Laws and Loopholes
In 1993, the Brady Law was signed by President Clinton to implement the national system of Brady Background Checks on gun sales. Since the law was enacted in 1994, over 300 million background checks have taken place, and over 3 million firearm sales to prohibited gun purchasers have been stopped. Countless lives have been saved by this system.
Yet today, one in five gun sales are conducted without a background check — through gun shows, private sales, antique dealers, and over the internet in online sales. More than 90 percent of Americans agree that anyone who buys a gun – no matter where or how – should go through the Brady Background Check. But holes in our nation's gun laws mean that too often guns fall into the wrong hands.
The Brady Law was passed before the rise of the internet. How Americans buy and sell products has changed significantly since 1994, and our nation’s gun laws need to address these changes. Today, unlicensed gun sales made online are unregulated and unchecked. Our gun laws need to address the fact that guns are sold online - and those sales shouldn’t get a free pass. The 116th Congress is working to close this loophole through the introduction of H.R. 8.
Gun shows are public events where guns are sold at community venues like fairgrounds or civic centers. The “gun show loophole” refers to the fact that in many states, private sellers aren't required to perform background checks on gun purchasers.
There's a 500 percent increase in the likelihood of homicide if a gun is available during a domestic abuse situation. However, unmarried partners and stalkers aren’t considered prohibited persons under the law. This so-called "boyfriend loophole" means that only abusers who are or were at one time married to, have a child with, or are a parent/guardian of the victim are prohibited from buying a firearm.
The deadly costs of the "boyfriend loophole" are high. Roughly every 16 hours, a woman is shot and killed by a current or former intimate partner. In 2018 alone, there were 653 gun-related domestic violence fatalities in the United States.
The 2015 mass shooting at the Emanuel African Methodist (A.M.E) Episcopal Church in Charleston, S.C., that killed nine innocent people exposed an area of weakness in our federal gun laws, commonly referred to as the “Charleston Loophole.” This dangerous loophole allows guns to be automatically transferred to a purchaser in three days if the background check isn’t completed. Although the shooter at AME Church was prohibited by law from possessing a firearm, the “Charleston Loophole” allowed him to acquire his gun before the FBI could complete a background check. The 116th Congress is working to address this loophole through the introduction of H.R. 1112, or the Enhanced Background Checks Act of 2019.

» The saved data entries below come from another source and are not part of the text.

| 0 6 −6 | 1.5950 | 57.75 | 2 | 227.8 | 0.6 | 43.7 | 2.4 |
| 4 −6 4 | 1.5942 | 57.79 | 2 | 757.9 | 7.2 | 146.7 | 26.5 |
| 1 6 1 | 1.5906 | 57.93 | 2 | 160.3 | 0.3 | 58.5 | 4.2 |
| 7 1 −1 | 1.5881 | 58.03 | 2 | 252.8 | 0.8 | 47.8 | 2.8 |
| 3 −7 2 | 1.5879 | 58.04 | 2 | 402.1 | 2.0 | 70.0 | 6.0 |
| 4 5 0 | 1.5670 | 58.89 | 2 | 238.9 | 0.7 | 48.2 | 2.8 |
| −2 2 6 | 1.5511 | 59.55 | 2 | 862.0 | 8.7 | 165.3 | 32.2 |
| 5 −3 5 | 1.5492 | 59.63 | 2 | 374.5 | 1.6 | 79.8 | 7.5 |
| 2 0 −7 | 1.5412 | 59.97 | 2 | 152.3 | 0.3 | 44.1 | 2.3 |
| 2 1 6 | 1.5181 | 60.98 | 2 | 364.7 | 1.5 | 81.3 | 7.5 |
| 6 4 −2 | 1.4985 | 61.87 | 2 | 790.8 | 6.7 | 149.2 | 24.8 |
| 4 −7 0 | 1.4565 | 63.86 | 2 | 142.5 | 0.2 | 49.3 | 2.6 |
| 3 5 −7 | 1.4511 | 64.13 | 2 | 249.1 | 0.6 | 52.0 | 2.9 |
| −5 5 3 | 1.4491 | 64.23 | 2 | 99.1 | 0.1 | 44.8 | 2.1 |
| −6 5 2 | 1.4460 | 64.38 | 2 | 526.7 | 2.7 | 85.5 | 7.7 |
| 3 −2 7 | 1.4427 | 64.54 | 2 | 535.1 | 2.8 | 89.1 | 8.3 |
| 5 0 5 | 1.4388 | 64.74 | 2 | 250.3 | 0.6 | 63.9 | 4.2 |
| −3 7 1 | 1.4357 | 64.89 | 2 | 623.0 | 3.7 | 97.2 | 9.8 |
| 8 −2 0 | 1.4333 | 65.02 | 2 | 505.2 | 2.4 | 86.9 | 7.8 |
| 7 −1 3 | 1.4325 | 65.06 | 2 | 473.2 | 2.1 | 64.6 | 4.3 |
| 4 3 4 | 1.4069 | 66.39 | 2 | 518.7 | 2.5 | 72.5 | 5.3 |
| 7 0 −5 | 1.4067 | 66.40 | 2 | 602.1 | 3.3 | 111.9 | 12.6 |
| 1 8 −3 | 1.4031 | 66.60 | 2 | 649.0 | 3.8 | 119.2 | 14.2 |
| 2 6 2 | 1.3982 | 66.86 | 2 | 646.0 | 3.8 | 109.1 | 11.8 |
| 3 7 −5 | 1.3977 | 66.89 | 2 | 300.9 | 0.8 | 49.8 | 2.5 |
| 6 3 −6 | 1.3973 | 66.91 | 2 | 317.2 | 0.9 | 50.9 | 2.6 |
| −8 3 1 | 1.3963 | 66.96 | 2 | 154.7 | 0.2 | 49.1 | 2.4 |
| 1 −5 8 | 1.3753 | 68.13 | 2 | 373.5 | 1.2 | 59.0 | 3.4 |
| 5 −7 4 | 1.3746 | 68.16 | 2 | 366.9 | 1.2 | 80.9 | 6.4 |
| 2 −3 8 | 1.3655 | 68.68 | 2 | 236.3 | 0.5 | 50.5 | 2.4 |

Today, only seven states prohibit people convicted of a hate crime misdemeanor from owning a gun. Many will plead down to a hate crime misdemeanor from other charges to prevent losing their right to own a firearm. What's more, hate crimes are on the rise: 2017 was the fourth consecutive year of increased hate crimes prosecuted.
America’s patchwork of local laws allow dangerous people to get their hands on guns. Ninety percent of the guns used in crimes come from roughly 5 percent of licensed gun dealers. Gun crime is primarily concentrated in urban areas. While some municipalities or states have very strict gun laws, a neighboring state might have more lenient gun laws. This allows for the trafficking of guns from one state to the other.
Trace data that show where crime guns were first sold used to be publicly available, but the harmful Tiahrt Amendment put an end to that. Brady and Congress are working to repeal the Tiahrt Amendment so communities can identify and try to reform dealers who are willingly taking advantage of loopholes and flooding our streets with crime guns.